Chan is Missing / Slamdance
Part of the UCLA Film & Television Archive series Directed by Wayne Wang. Register at cinema.ucla.edu to attend this in-theater screening.
Chan Is Missing
New 4K restoration
In person: Wayne Wang & CSU Long Beach professor Oliver Wang
Wayne Wang’s debut feature also represents a much larger cultural milestone as the first Chinese American feature-length narrative film to achieve broad critical acclaim outside of the Asian American community. Made in the golden age of American indies for $22,000, Chan is Missing, celebrating its 40th anniversary in 2022, is the essential entry point into Wang’s incredibly eclectic career.

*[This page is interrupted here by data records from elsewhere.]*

compound	symmetry	method	remark	result	experimental value
hexagonal lanthanum bromide	P6₃/m, no. 176	PBE0	-	lattice constant a 8.070 Å; lattice constant c 4.501 Å	a = 7.971, c = 4.522 Å
BaMnF4	Cmc21	rVV10	-	spin moment of Mn 4.07 μB	ordered moment 4.8 μB (for Mn, neutron diffraction)
Ag₂Nb(S₂)(P₂S₆)	Pnma, no. 62	AM05	-	computed least direct gap 1.58 eV	-
NaCl-type lanthanum antimonide	-	PBE0	-	volume 34.9 Å³ per atom	volume 34.17 Å³/atom (diffraction)
t-sodium thiophosphate	-	hybrid DFT (HSE06)	-	volume 21.6 Å³ per atom	volume 21.44 Å³/atom (300 K, diffraction)
brown phase BaNd₂CuO₅	-	r2SCAN+rVV10	4f moments left out	magnetic moment 0.11 μB per atom	-
GdPd	Cmcm, no. 63	DFT (LDA)	-	volume 21.3 Å³ per atom	volume 22.41 Å³/atom (diffraction)
monoclinic gallium telluride	C2/m, no. 12	r2SCAN+rVV10	the highest of several in any direction	LO phonon at Γ 277 cm⁻¹	-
Computed values

- Y2C3N6 (space group P-1), Rh substituting for Y, 1 in 6: HSE06 hybrid DFT computed max. energy gap near E_F 1.960 eV, computed HOMO-LUMO gap 1.960 eV
- Y6ScAlN8 (space group R-3m, No. 166), neutral missing Y atom (site 3 of 3), 48 atoms per supercell: B3LYP (remark: doubtful: the moment doesn't fit the electron count, so bands are partly filled on this k-mesh) computed max. energy gap near E_F 0.303 eV, computed HOMO-LUMO gap 0.000 eV, net spin magnetisation per cell 2 Bohr magnetons, largest local magnetic moment (spin contribution) 0.570 Bohr magnetons
- CsClF2 (space group Pnnm, No. 58), neutral missing Cl atom, 32 atoms per supercell: r2SCAN meta-GGA computed max. energy gap near E_F 4.155 eV, computed HOMO-LUMO gap 0.000 eV
- BeLa3CrS7 (space group P63, No. 173), neutral missing La atom, 24 atoms per supercell: DD-r2SCANH (remark: not the ground state; doubtful: the moment doesn't fit the electron count, so bands are partly filled on this k-mesh) computed max. energy gap near E_F 1.227 eV, computed HOMO-LUMO gap 0.000 eV, net spin magnetisation per cell 7.5 Bohr magnetons, largest local magnetic moment (spin contribution) 2.901 Bohr magnetons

Simulation summary

Formula  Symmetry  Case  Theory  Remark  Result  measured
YHf2NbC2N2  R-3m  -  DFT (r2SCAN)  -  average surface energy γ_avg of the Wulff particle 1.54 J/m²; fractional area of the dominant set of symmetry-equivalent faces on the Wulff polyhedron 100 %; particle flatness (Wulff model) 1; elongation of the crystal's equilibrium form 1; sphericity of the Wulff shape 0.81; E_form (5 nm NP) -1.269 eV per atom  -
HfN2W  P63/mmc  -  DFT (r2SCAN)  -  E_form -0.8 eV per atom  -
GdN4PSi (213) surface  I-4  -  DFT (r2SCAN)  may be polar  specific surface energy 2.0 J/m²  -
Ca4Mg5Rh2O4  I4/mmm  -  r²SCAN+rVV10  -  density 3.92 g/cc; E_compound − E_competing phases 109 meV/atom; cohesion energy 4.54 eV per atom; total density of states (TDOS) at EF 0.19 per eV per atom  -
Co3S5Tl  C2/m  -  DFT (r2SCAN)  -  average volume per atom 17 Å3/atom  -
CuHf3InPt2Sn2  P3m1  -  hybrid DFT (HSE06)  -  calculated band gap Eg 0.7 eV  -
Cs2La4Y2Ge5Se7  P1  -  DFT (PBEsol)  -  bulk modulus B0 36 GPa  -
rock-salt YN  Fm-3m  -  r²SCAN+rVV10  -  shear modulus 131 GPa; E-modulus 314 GPa  -
B2CdIr5MgNi  Cmmm  -  r²SCAN+U  -  magnetic moment 0.0 μB per atom  -
Cu13Be3Ge2  P-6m2  -  DFT (r2SCAN)  -  average volume per atom 11 Å3/atom  -
Fe4Ir3Al  Pmmm  -  DFT (r2SCAN)  -  calculated band gap Eg 0.0 eV  -
Mn2CoAs3  P-3m1  (01-13) surface  DFT (r2SCAN)  -  E_vac − EF 4.5 eV  -
Mo3Si5Zn  I4mm  -  DFT (r2SCAN)  -  calculated band gap Eg 0.0 eV  -
Nb2S4SeSn  P-1  -  r²SCAN+rVV10  -  E_form -1.0 eV per atom  -
LaAlBr6  C2/c  -  hybrid DFT (HSE06)  -  calculated band gap Eg 4.6 eV  -
AuN4PdRe2  Pmm2  -  DFT (r2SCAN)  -  magnetic moment 0.0 μB per atom  -
HMg5SiY  P4/nmm  -  DFT (r2SCAN)  -  average volume per atom 19 Å3/atom  -
B4CHg3NTi5  P3m1  -  DFT (r2SCAN)  -  magnetic moment 0.0 μB per atom  -
alpha-CaF2  -  -  r²SCAN+rVV10  -  average volume per atom 13 Å3/atom  volume = 13.58 Å³/atom (diffraction)
BiCoO3  R-3  -  r²SCAN+U  -  bulk modulus B0 36 GPa  -
rock-salt SeSn  Fm-3m  -  DFT (PBEsol)  -  magnetic moment 0.0 μB per atom  -
wolframite-type FeO4W  -  -  DFT (r2SCAN)  -  magnetic moment 0.0 μB per atom  -
TlGaSe2-type InS2Tl  -  -  hybrid DFT (HSE06)  -  E_form -0.6 eV per atom  -
Rh4Si3Sr  P4/mmm  -  DFT (r2SCAN)  -  density 7.27 g/cc; E_compound − E_competing phases 28 meV/atom; cohesion energy 5.59 eV per atom; total density of states (TDOS) at EF 0.34 per eV per atom  -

(1982, dir. Wayne Wang, DCP, black & white, English and Cantonese with English subtitles, 80 min.)
Slamdance
Original release print
Wayne Wang’s third feature film is as hedonistically unhinged as its title suggests. Los Angeles-based cartoonist Charles “C.C.” Drood (Tom Hulce) leads a chaotic life “anchored” by late nights at dance clubs. When Drood returns home one day to find his studio apartment has been burgled, he’s knocked unconscious by the culprit, instigating a whirlwind mystery wherein the audience knows about as much as our hapless victim.